Have fun. Make a difference. Live Globally. Live Sustainably.
Friday, October 15, 2010
Food As an Asset Class
In her Australian Age article today ( Food for more thought) Jo Chandler talks about her trip to Malawi in October 2005 when she saw the desperate famine and the awful spectacle of western aid agencies having to ask village elders to choose who should receive the limited food aid available. She then contrasts this with Malawi in 2010. The country is now a net exporter of food to its neighbours after the president introduced a program to subsidise fertiliser and seed and encourage a drive to self sufficiency.
Chandler talks about the emerging food crisis and the consequence of limited investment in agriculture research and development compared to the need. She quotes the director-general of the UN Food and Agriculture Organisation Jacques Diouf.
"More than 70 per cent of the extremely poor live in rural parts of developing countries, and those areas need investment in seeds and fertiliser, and better access to markets, to reduce hunger. Developed countries promised to invest $22 billion in aid to agriculture from 2009 to 2011, but so far only $425 million has been spent. Movement is in the right direction, but the pace needs to be accelerated".

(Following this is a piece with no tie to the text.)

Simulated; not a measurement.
{"formula": "Na2SrCeTe4", "space_group": "P2/m", "property": "band gap", "method": {"name": "HSE06, without phonons or spin–orbit coupling, but for the values that name the coupling", "program": "dft", "known_error": "In our three tests on gaps that end in an empty f level, HSE06 without spin–orbit coupling lay 0 to 1.1 eV above the measured optical gap."}, "notes": ["HSE06's band edges were sought on its k-mesh, at points where the ground state's bands lie at or near their edges, and where its own levels pointed to a narrower gap. So a place that symmetry doesn't fix is usually taken from those bands, and is only rough.", "The change that spin–orbit coupling makes to the gap is from HSE06 made self-consistent with it.", "Coordinates of k are in the reciprocal axes of the conventional cell.", "The remaining notes are on the crystal's structure and ground state.", "r²SCAN leaves the 4f electron of trivalent Ce at the Fermi level, which can make an insulator a metal. A partly filled 4f shell has several states in r²SCAN, and a calculation can end in one that is up to 0.1 eV per atom above the lowest."], "caution": "The crystal's structure or ground state is in some doubt; see the notes after the results.", "structure": {"cell": {"a": 7.798, "b": 4.583, "c": 7.937, "beta": 109.47}, "sites": [["Na", "1a", 0, 0, 0], ["Na", "1f", 0, 0.5, 0.5], ["Sr", "1e", 0.5, 0.5, 0], ["Ce", "1g", 0.5, 0, 0.5], ["Te", "2m", 0.2557, 0, 0.7324], ["Te", "2n", 0.2608, 0.5, 0.2689]], "relaxed_in": "r²SCAN+rVV10", "starting_structure": "a calculated one from the Alexandria database"}, "values": {"band_gap_eV": 1.13, "gap_type": "indirect", "valence_top_at": "near k = (0.17, 0.05, −0.28)", "conduction_bottom_at": "zone-boundary point k = (0, 0.5, 0.5)", "least_direct_gap_eV": 1.38, "least_direct_gap_at": "zone-boundary point k = (0.5, 0, −0.5)", "band_gap_with_spin_orbit_eV": 0.8, "least_direct_gap_with_spin_orbit_eV": 1.12}, "ground_state": {"method": "r²SCAN+rVV10", "program": "dft", "energy_above_hull_meV_per_atom": 49, "band_gap_eV": 0.58, "band_gap_with_spin_orbit_eV": 0.38, "magnetic_order": "none"}, "notes_on_the_results": {"notes": ["The remaining notes are on the crystal's structure and ground state.", "Its Ce comes out tetravalent, with no moment, which is doubtful in a compound without N, O, F or Cl: in our tests Ce was trivalent in all 30 such compounds that had a gap and a measured structure, though most of their formulas ask for that. So the real crystal, if it exists, may have moments on Ce, and then a narrower gap or none, whatever the method's usual error."]}, "run_times": {"this_property": ["HSE06 single point with band energies, 2 runs (8 atoms): 61 s (18 k-points, bands at 3 k-points) and 2.9 min (54 k-points, bands at 10 k-points) on 16 vCPUs (Intel Xeon).", "HSE06+SOC single point with band energies (8 atoms, 18 k-points, bands at 3 k-points): 8.0 min on 16 vCPUs (Intel Xeon).", "Together these used 3.2 vCPU-hours."]}}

And she quotes from the Australian director of Oxfam Australia.
''We have seen the results of decades of immediate interventions without long-term planning, and it has not helped people in developing countries to have sustainable access to enough food. What we need is a long-term response that invests in small farmers who feed their families and communities, that helps farmers adapt to the impact of climate change, and that provides sustainable ways to use the land and water resources we have.''
The UK based Financial Times today (Friday 15 October) contained a special supplement titled "World Food" which profiles the emerging food production crisis in the world. Reference is made to the recent decision by the Bill and Melinda Gates to now focus on agricultural research and development as part of its new focus on food security. There is also reference to the the bid by BHP Billiton, the world's largest mining group - for the Canadian fertiliser company PotashCorp.
And in Australia - there is a race by Canadian agribusiness companies to win control of the Australian grain sector - with Viterra of Canada acquiring control of the Australian wheat and barley exporter ABB and the more recent bid by the Canadian fertiliser company Agrium for control of the former Australian Government owned grain exporter AWB Limited.
All this "food crisis stuff" is attracting serious attention from the world's financial press. What is it telling us? That perceptions are shifting about food production assets as an asset class - and that food itself is now becoming a strategic lever as the world starts to realise it needs to re-scope the capital base around food production technology and infrastructure - within the new constraints of the post GFC liquidity and capital rationing, declining sustainable fresh water sources, limited arable land availability and the impact of volatile climate change.
The challenge is in three parts:
1. To equip the rural poor around the world to feed themselves (using the Malawi model).
2. To provide sufficient food to the world's city based populations.
3. To understand how and where the global investment community should place capital into food production assets (following the lead by BHP with it's potash play).
I prefer to be optimistic about these challenges. What an opportunity for the innovative use of capital and for fresh thinking!